Top of Text excerpt

The recent announcement by the Office of the Comptroller of the Currency (OCC) of its settlement with Woodforest National Bank represents the latest example of a federal banking regulator flexing its muscles under Section 5 of the Federal Trade Commission Act to challenge overdraft practices. 

In its enforcement action against Woodforest, the OCC found that the bank had engaged in an unfair practice under Section 5 by charging "excessive aggregate amounts of overdraft fees" and by improperly assessing "continuous overdraft fees" to customers whose accounts were not brought to a positive balance within seven days. The OCC also found that the bank's marketing of its deposit accounts was deceptive because it omitted information about the high costs of the overdraft program.

The settlement requires Woodforest to make various changes to its overdraft program, including adopting "reasonable limits on aggregate and/or daily/monthly overdraft fees based on total dollars and/or total number of transactions." Although Woodforest neither admitted nor denied any wrongdoing, it agreed to pay a $1 million penalty and $32 million in reimbursement to consumers who paid more than seven continuous overdraft fees.

Bottom of Text excerpt

▶ [Exercise goal] Decide whether each of these statements agrees with the article on the Woodforest National Bank settlement, answering yes or no and quoting exactly the words of the article that decide it: (a) Woodforest admitted wrongdoing as part of the settlement. (b) The OCC found the marketing of the bank's deposit accounts deceptive. (c) The penalty that Woodforest agreed to pay was $32 million.

Top of Record excerpts

Computed values

[DFT-r2SCAN] ZrCl (Fm3̄m, no. 225), ISPIN = 1: formation energy = -0.40 eV per atom; vs expt.: ZrCl (R-3m): formation enthalpy = -63 kcal/mol (single crystal, 298.15 K)
[r2SCAN+U] spinel Mg₂GeO₄: formation energy = -2.65 eV per atom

With r2SCAN, we obtain for zirconium platinum nitride (Zr₄Pt₂N) (Fd3̄m, no. 227) an occupation n_4d per Zr atom of 2.9, an occupied Zr 4d band centre relative to EF of -2.73 eV, an occupation n_5d per Pt atom of 8.8, an occupied Pt 5d band centre relative to EF of -4.15 eV, an occupation n_2p per N atom of 4.1 and an occupied N 2p band centre relative to EF of -4.59 eV.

DFT results

We ran PBEsol on LuScSi2O7 (C2/c) and found that its E_form is -3.28 eV per atom.
When LiVC2O6 (R-3) is calculated with PBE+U, the net magnetic moment μ is 0.20 μB/atom.
We ran PBEsol on MgZn3S4 (P3m1) (uniaxial strain ε = -1.2% along [0001]) and found that its a is 3.845 Å, its unit cell dimension c is 12.45 Å, its mass density is 3.632 g/cc, its mean nearest-neighbour (NN) spacing is 2.327 Å, its smallest first-neighbour distance of magnesium is 2.384 Å and its distance from magnesium to the furthest atom in its first coordination sphere is 2.438 Å.
When AuScO2 (R-3m) is calculated with PET-OMAD-S (machine-learned potential), the B0 is 148 GPa.
We ran MACE-MPA-0 (machine-learned potential) on Ga2Al2AsSb3 (R3m) and found that its cell volume per atom is 28.4 A^3/atom.
When CsCl-type BeNi ((001)-plane biaxial strain: -1.6%) is calculated with PET-MAD-S 1.6 (machine-learned potential) (remark: without LO-TO splitting), the maximum zone-center phonon frequency (no LO-TO splitting) is 512 1/cm.
When Zr7P4O8 (P-1) (uniaxial strain ε = +1.5% along [010]) is calculated with SevenNet-0 (machine-learned potential), the cell volume per atom is 16.6 A^3/atom.
We ran PET-OMat-S (machine-learned potential) on CsCl-type PdCu and found that its shear modulus (VRH average) is 44.30 GPa, its Young's modulus (Voigt–Reuss–Hill average) is 121.0 GPa, its elastic tensor component C11 is 168.8 GPa, its elastic tensor component C12 is 141.5 GPa, its elastic tensor component C44 is 92.00 GPa and its ν_VRH is 0.366.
Calculated properties

Na2Cr3Te2Se4 (C2/m, #12) was studied in r2SCAN, where its EFG tensor eigenvalue Vzz for Na equals -0.51 ×10²¹ V/m², its Na quadrupolar asymmetry parameter ηQ equals 0.42, its size of the Na NMR quadrupolar coupling CQ equals 1.28 MHz, its highest Na NQR frequency equals 0.659 MHz, its EFG tensor eigenvalue Vzz for Te equals -12.8 ×10²¹ V/m² and its Te quadrupolar asymmetry parameter ηQ equals 0.25.
Within r2SCAN, Au3ZnSb2 (I4/mmm, #139) is found to have an EFG tensor eigenvalue Vzz for Zn of -3.50 ×10²¹ V/m², a Zn quadrupolar asymmetry parameter ηQ of 0.00, a size of the Zn NMR quadrupolar coupling CQ of 10.3 MHz, a highest Zn NQR frequency of 3.09 MHz, an EFG tensor eigenvalue Vzz for Sb of -4.10 ×10²¹ V/m² and a Sb quadrupolar asymmetry parameter ηQ of 0.00.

formula; symmetry; system; functional; substitution energy [eV]
V2NiSi2; C2/m; Fe substituting for Ni, 1 in 6; r²SCAN; 1.13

Q: What does PBEsol give for sodium tantalate (NaTaO3) [No. 148]?
A: The density is 6.482 g/cm³, the mean NN distance is 2.011 Å, the a is 5.337 Å, the lattice parameter c is 15.70 Å and the Na-site bond length averaged over the 6 nearest neighbours is 2.419 Å.
Measurements on NaTaO3 (Pnma) find a density of 7.127 g/cm³ (single crystal).

Q: What does LDA give for Li2AuAsS4 [No. 111] (remark: doubtful: it includes the strain energy of another functional's geometry)?
A: The E_f is -0.57 eV atom⁻¹.

Task: estimate the PBE result for coloradoite (mercury telluride) (in the CdTe lattice).
Answer: incompressibility 37 GPa
As measured, unstrained HgTe (F-43m) has a bulk modulus of 42.3 GPa.

Task: estimate the PET-OMAD-S (machine-learned potential) result for AlSc3N4 [No. 65] ((001) in-plane biaxial strain of +1.6%).
Answer: strain energy per atom 7.851 meV atom⁻¹ and mean in-plane normal stress in the tension-positive convention 7.333 GPa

TiTa₂Fe₃ (P4/mmm), Mn-on-Fe substitution (MnFe) (14-fold site), substituted fraction x = 1/12 / PBEsol+DMFT / largest local d moment surviving at long times in the paramagnet: 0.795 Bohr magnetons / highest instantaneous on-site magnetic moment of the d electrons: 1.813 Bohr magnetons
Simulation summary

crystal	symmetry	theory	energy of formation [eV/atom]
SrAs2O6	P63/mcm	HSE06	-1.8
Ag4TeO5	C2/c	r2SCAN+rVV10	-0.6
Mg3Hg2Se5	I-4m2	r2SCAN+rVV10	-1.0
Mo3Se3I	R-3	r2SCAN+rVV10	-0.6
LaYO2	R-3m	r2SCAN	-3.0
Bi2Sn3Te6	R-3m	r2SCAN+rVV10	-0.3
La2C2Te	C2/c	HSE06	-0.9
TaCo4Ga3	I4/mmm	r2SCAN	-0.3
BaMn4Cl12	Im-3	r2SCAN+U+rVV10	-1.7
SrPtSn	Pnma	r2SCAN	-0.9
BiNbO4	Pbcn	r2SCAN+rVV10	-2.3
U2Co3Si	P63/mmc	r2SCAN	-0.4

Computed values

r2SCAN run on ZnSi4C3N2 (I-4m2, no. 119), temperature: 300, grain: 20 finished: largest eigenvalue of κ_lat (r2SCAN, phonon BTE, T = 300 K) = 121.22 W/(m·K), direction-averaged phonon thermal conductivity of the isotopically pure crystal at 300 K from the Boltzmann transport equation with r2SCAN = 106.81 W/(m·K), 4-phonon to total scattering rate ratio for heat-carrying modes (phonon BTE, r2SCAN, 300 K) = 3.3 %, phonon mean free path at 50% cumulative lattice thermal conductivity at 300 K (BTE, r2SCAN) = 206.9 nm, lattice thermal conductivity κa at 300 K from r2SCAN BTE calculations = 121.22 W/(m·K), r2SCAN lattice thermal conductivity κL in the b direction at 300 K from the phonon Boltzmann equation = 121.22 W/(m·K)
r2SCAN run on delafossite CuInO2 (R-3m) finished: largest eigenvalue of κ_lat (r2SCAN, phonon BTE, T = 300 K) = 37.10 W/(m·K)
r2SCAN+rVV10 run on NaAgIn2Se4 (P2/m, no. 10) finished: largest eigenvalue of κ_lat (r2SCAN, phonon BTE, T = 300 K) = 1.09 W/(m·K)
r2SCAN run on CuZn2AlS4 (I-4), temperature: 300 finished: largest eigenvalue of κ_lat (r2SCAN, phonon BTE, T = 300 K) = 12.27 W/(m·K), direction-averaged phonon thermal conductivity of the isotopically pure crystal at 300 K from the Boltzmann transport equation with r2SCAN = 12.20 W/(m·K), 4-phonon to total scattering rate ratio for heat-carrying modes (phonon BTE, r2SCAN, 300 K) = 13.0 %, phonon mean free path at 50% cumulative lattice thermal conductivity at 300 K (BTE, r2SCAN) = 328.0 nm, lattice thermal conductivity κa at 300 K from r2SCAN BTE calculations = 11.95 W/(m·K), r2SCAN lattice thermal conductivity κL in the b direction at 300 K from the phonon Boltzmann equation = 11.95 W/(m·K)
r2SCAN run on CuHg2GaTe4 (I-42m, no. 121), temperature: 300 (remark: without scattering by electrons) finished: largest eigenvalue of κ_lat (r2SCAN, phonon BTE, T = 300 K) = 1.75 W/(m·K), direction-averaged phonon thermal conductivity of the isotopically pure crystal at 300 K from the Boltzmann transport equation with r2SCAN = 1.55 W/(m·K), 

| formula | symmetry | system | method | lowest zone-center optical phonon frequency (negative if imaginary) [cm⁻¹] |
|---|---|---|---|---|
| CoNiSi4 | P4/mmm | - | MACE-MPA-0 (machine-learned potential) | 155.9 |
| AlGa2Sb3 | P3m1 | -1% biaxial strain in the (10-10) plane | DFT (PBEsol) | 27.60 |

Bottom of Record excerpts

▶ [Solved exercise]
(a) No: "Woodforest neither admitted nor denied any wrongdoing"
(b) Yes: "The OCC also found that the bank's marketing of its deposit accounts was deceptive"
(c) No: "it agreed to pay a $1 million penalty and $32 million in reimbursement to consumers"